Wednesday, July 6, 2016 @ 8:47 AM
Seven Swords in the Sermon on the Mount If you are going to quote Jesus from the Sermon on the Mount to oppose a Christian's stand against some sin or evil, then be aware of these things Jesus said in that Sermon too.
I want to offer a counter to those oft repeated seven sayings of Christ from His sermon by those who wish to scold Christian activists with them. - Dr. Ray Rooney, Jr.

The world and the Church seem to like the Sermon on the Mount found in the gospel of Matthew chapters 5-7.   Every time a Christian stands against sin someone is quoting Jesus from His famous sermon.  Whether it’s “Blessed are the meek, for they shall inherit the earth” (5:5), “Turn the other cheek” (not an exact quote of Jesus but it’s what everyone says…5:39), “Love your enemies” (5:44), “Pray in your closet” (again, not precisely what He said but same as above…6:6), “Do not be anxious about tomorrow” (6:34),  “Judge not, that you be not judged” (7:1) and of course…”do unto others as you would have them do unto you” (same as previous 2 quotes that get stretched a little…7:12). 

It’s great that a selfish world and the narcissistic churchgoer know those words from the Sermon on the Mount.  I stand by those passages because they actually are the words of Christ.  Of course, context is often ignored which pretty much changes the meanings but I am certainly not ashamed or afraid of being confronted with those words. 

But I want to offer a counter to those oft repeated seven sayings of Christ from His sermon by those who wish to scold Christian activists.  The following seven sayings are also found in the Sermon on the Mount.  They do not get a whole lot of circulation because it is difficult to translate them any way other than what they clearly say. If the world and liberal segments of Christianity are more than willing to tout the aforementioned sayings of Jesus, it’s time that the faithful remnant start sharing these seven swords from the Sermon on the Mount.

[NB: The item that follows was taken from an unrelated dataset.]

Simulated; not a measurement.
{"formula": "ZnCoF6", "space_group": "R-3", "property": "lattice thermal conductivity", "of": {"temperature_K": 300}, "method": {"name": "the phonons' Boltzmann equation with three-phonon, four-phonon and isotope scattering but none by spins, and wave-like tunnelling between branches, on forces from r²SCAN+U", "program": "The DFT code, phono3py 4.13 and FourPhonon 1.3, with our own scripts for the force constants", "known_error": "In our test of r²SCAN near 300 K on 44 crystals that are bonded in three dimensions, it lay typically 13% above single crystals' measured values and 50% above polycrystals', and one in ten was off by a factor of 2. None of those was a metal or a magnet, or held hydrogen."}, "notes": ["Those differ slightly, which adds to the error of any difference between the runs, and can by itself fail a check.", "The crystal is taken as perfectly ordered, and any mixing of its elements on one kind of site, as in a solid solution, would usually lower the conductivity, and greatly if their masses differ widely.", "The conductivity is a mean over directions, for the perfect lattice as it is at 0 K, whether or not that survives to this temperature.", "The force constants were fitted to the forces in 84 randomly displaced supercells, with Born charges found by perturbation theory with PBEsol+U, on the crystal as relaxed in that, with a U of 3.32 eV on Co.", "The forces are those of the antiferromagnetic state that was calculated, at 0 K. Heat that the spins carry is left out, and so is their scattering of phonons. That scattering would lower the lattice's part, above all where the spins are disordered. In our test at 300 K, MnF₂, MnO and MnTe, and NiO and Fe₂O₃ with a U, came out at 0.7 to 1.4 times their measured conductivities, but Cr₂O₃ at 3.4 times.", "The strongest bonds set the cubic forces' share, which says little of a loosely held atom.", "The carriers' medians are weighted by the heat that each mode carries, and that of the free path needn't be the product of the other two. These medians follow whichever modes still carry the heat, so more scattering can raise them.", "Branches are counted from the lowest at each wavevector.", "The phonons' mesh has 1,089 wavevectors, and a listed mode's share of the heat is that of all its equivalent wavevectors together. The modes nearest Γ also stand for the longer waves that the mesh misses, so their shares, and those of the lowest frequencies, depend on the mesh.", "Tunnelling between branches is in the conductivity, and is left out of the shares of the heat and of the medians.", "The heat capacity and the diffusivity too are the vibrations' alone.", "Wavevectors q are in the reciprocal axes of the conventional cell.", "The remaining notes are on the crystal's structure and ground state.", "In our tests on five chlorides and bromides, the gap in r²SCAN with a U was up to 1.5 eV too narrow. We have tested no fluoride, whose gap may be several eV too narrow.", "r²SCAN+U can choose the wrong magnetic order, or give one to a crystal that really has none."], "values": {"conductivity_W_per_m_K": 5.6, "conductivity_by_axis_W_per_m_K": {"a": 5.1, "b": 5.1, "c": 6.7}, "isotopically_pure_conductivity_W_per_m_K": 5.6, "conductivity_in_100_nm_grains_W_per_m_K": 4.2, "conductivity_by_axis_within_one_100_nm_grain_W_per_m_K": {"a": 3.8, "b": 3.8, "c": 5.0}, "frequency_below_which_heat_is_carried_in_100_nm_grains_cm-1": {"50%": 71, "90%": 159}, "percent_of_heat_by_the_lowest_three_branches_in_100_nm_grains": 85, "lattice_thermal_diffusivity_mm2_per_s": 1.9, "isochoric_heat_capacity_MJ_per_m3_K": 2.98, "heat_carriers": {"median_free_path_nm": 20, "median_speed_km_per_s": 3.2, "median_lifetime_ps": 6.8, "percent_of_heat_capacity_that_carries_half_the_heat": 1.5}, "frequency_below_which_heat_is_carried_cm-1": {"50%": 60, "90%": 130}, "percent_of_heat_by_frequency_cm-1": {"0 to 25": 16, "25 to 50": 25, "50 to 75": 24, "75 to 100": 20, "100 to 125": 4, "125 to 150": 2, "150 to 175": 2, "175 to 200": 1, "200 to 225": 1, "over 225": 5}, "percent_of_heat_by_branch": {"1": 40, "2": 33, "3": 16, "4": 1, "5": 2, "6": 2, "7 to 24": 6}, "modes_that_carry_the_most_heat": [{"branch": 1, "at": "q = (1/11, 0, 0)", "equivalent_wavevectors": 6, "frequency_cm-1": 19, "speed_km_per_s": 3.8, "lifetime_ps": 65, "percent_of_heat": 7.0}, {"branch": 2, "at": "q = (1/11, 0, 0)", "equivalent_wavevectors": 6, "frequency_cm-1": 23, "speed_km_per_s": 4.7, "lifetime_ps": 33, "percent_of_heat": 5.4}, {"branch": 3, "at": "q = (1/11, 0, 0)", "equivalent_wavevectors": 6, "frequency_cm-1": 32, "speed_km_per_s": 5.2, "lifetime_ps": 15, "percent_of_heat": 3.1}, {"branch": 2, "at": "q = (0, 1/11, 1/3)", "equivalent_wavevectors": 6, "frequency_cm-1": 30, "speed_km_per_s": 3.7, "lifetime_ps": 24, "percent_of_heat": 2.6}, {"branch": 1, "at": "q = (0, 1/11, 1/3)", "equivalent_wavevectors": 6, "frequency_cm-1": 25, "speed_km_per_s": 2.7, "lifetime_ps": 37, "percent_of_heat": 2.1}, {"branch": 1, "at": "q = (1/11, 0, 1/3)", "equivalent_wavevectors": 6, "frequency_cm-1": 24, "speed_km_per_s": 2.1, "lifetime_ps": 47, "percent_of_heat": 1.7}, {"branch": 3, "at": "q = (0, 0, 1/3)", "equivalent_wavevectors": 2, "frequency_cm-1": 42, "speed_km_per_s": 4.8, "lifetime_ps": 20, "percent_of_heat": 1.7}, {"branch": 2, "at": "q = (1/11, 1/11, 1/3)", "equivalent_wavevectors": 6, "frequency_cm-1": 37, "speed_km_per_s": 3.6, "lifetime_ps": 18, "percent_of_heat": 1.4}], "heat_capacity_weighted_anharmonic_linewidth_percent_of_frequency": 3.0, "cubic_forces_at_classical_thermal_displacements_percent_of_harmonic": 18, "four_phonon_percent_of_heat_carrying_phonons_scattering": 9, "tunnelling_percent_of_conductivity": 5}, "structure": {"cell": {"a": 4.887, "c": 13.047}, "sites": [["Zn", "3a", 0, 0, 0], ["Co", "3b", 0, 0, 0.5], ["F", "18f", 0.0201, 0.3097, 0.5787]], "relaxed_in": "r²SCAN+U (U = 2.3 eV on Co)", "starting_structure": "a calculated one from the Materials Project"}, "ground_state": {"method": "r²SCAN+U", "program": "dft", "energy_above_hull_meV_per_atom": 0, "magnetic_order": "antiferromagnetic"}, "notes_on_the_results": {"notes": ["The conductivity would be 10% higher without four-phonon scattering, and 1% higher in the relaxation-time approximation.", "Our own correction for the longest sound waves, which phono3py's mesh samples poorly, gives 11% of the conductivity.", "The grains' walls are taken to scatter every phonon. The conductivity in grains includes 0.30 W/(m K) of tunnelling, which was calculated again with the walls' scattering added to the modes' widths. The values by axis within one grain include tunnelling.", "Tunnelling isn't calculated again for the mean values without four-phonon scattering and with one isotope of each element, but is held at 0.30 W/(m K).", "By the fitted force constants, the lowest optical mode at Γ is 145 cm⁻¹, with 100% of its kinetic energy on F; and the lowest mode of the waves that double the cell, at q = (0, 1/2, 1), is 75 cm⁻¹, moving the atoms mostly perpendicular to c, with 39% of its kinetic energy on F, 36% on Zn and 25% on Co. A mode can be low because its atoms are heavy, so these shares needn't show which atom is held most loosely.", "A separate calculation of its harmonic spectrum, by frozen waves, found no imaginary mode at its own wavevectors."]}, "run_times": {"this_property": ["Drawing of randomly displaced supercells: 3 s on 4 vCPUs (AMD EPYC).", "r²SCAN+U single point, 86 runs (spin-polarised): from 23 s (48 atoms, 6 k-points) to 4.3 min (80 atoms, 2×2×2 k-mesh) on 16 vCPUs (AMD EPYC), summing to 2.2 h.", "r²SCAN+U single point, with its SCF unconverged (80 atoms, 2×2×2 k-mesh, spin-polarised): 9.2 min on 16 vCPUs (AMD EPYC).", "r²SCAN+U single point (80 atoms, 2×2×2 k-mesh, spin-polarised): 17 min on 32 vCPUs (AMD EPYC).", "r²SCAN+U single point (64 atoms, 2×2×2 k-mesh, spin-polarised): 2.3 min on 16 vCPUs (AMD EPYC).", "PBEsol+U single point (16 atoms, 50 k-points, spin-polarised): 9 s on 4 vCPUs (AMD EPYC).", "PBEsol+U search for the lowest filling of the orbitals, 2 runs (16 atoms, 16 k-points, spin-polarised, light settings): 4 to 37 s each on 4 vCPUs (AMD EPYC).", "PBEsol+U single point, 3 runs (16 atoms, spin-polarised): from 6 s (50 k-points) to 8 s (32 k-points, light settings) on 4 vCPUs (AMD EPYC), summing to 20 s.", "PBEsol+U single point (16 atoms, 256 k-points, spin-polarised): 8 s on 16 vCPUs (AMD EPYC).", "PBEsol+U relaxation (16 atoms, 50 k-points, spin-polarised, 6 steps): 13 s on 4 vCPUs (AMD EPYC).", "PBEsol+U single point with band energies, 2 runs (16 atoms, 256 k-points, spin-polarised): 11 s (bands at 78 k-points) and 12 s (bands at 55 k-points) on 16 vCPUs (AMD EPYC).", "PBEsol+U DFPT permittivity and Born charges with their ground state (16 atoms, 196 k-points, 256-point k-mesh for the field's response in a reduced basis, spin-polarised): 4.7 min on 16 vCPUs (AMD EPYC).", "phono3py and FourPhonon, phonon Boltzmann transport with three-phonon scattering and randomly sampled four-phonon processes, after a fit of force constants to given forces (8 atoms, 1,089 three-phonon q-points): 2.8 min on 16 vCPUs (Intel Xeon).", "Together these used 50 vCPU-hours."]}}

Sword #1:  “Blessed are you when others revile you and persecute you and utter all kinds of evil against you falsely on my account” (5:11). 

He goes on in verse 12 to say that “your reward is great in heaven.”   The meek inherit the earth but the faithful who are persecuted are rewarded greatly in Heaven.  Rare are the occasions when one is persecuted for being a doormat.  Again, this world is the blessing for being meek.  A great reward in Heaven is promised for the persecuted.  How many times has that been explained to the world and go-along-to-get-along church?

Sword #2:  “You are the salt of the earth, but if salt has lost its taste, how shall its saltiness be restored? It is no longer good for anything except to be thrown out and trampled under people’s feet” (5:13).

Surely there isn’t anyone who would suggest that if something could not possibly happen Jesus would warn us against what cannot happen?  “You are the salt of the earth” and if y-o-u lose your saltiness you are “no longer good for anything…”  Jesus said some people might be good for nothing?  He sure did. This isn’t the place to do a Greek word study on the word “salt” but I encourage anyone who wants to to go right ahead.  And if anyone wants to suggest that Jesus is describing an impossible scenario then I suppose it could be said that those words themselves are good for nothing and should be trampled underfoot.  Any takers besides the Bible haters?

Sword #3: “For I tell you, unless your righteousness exceeds that of the scribes and Pharisees, you will never enter the kingdom of heaven” (5:20).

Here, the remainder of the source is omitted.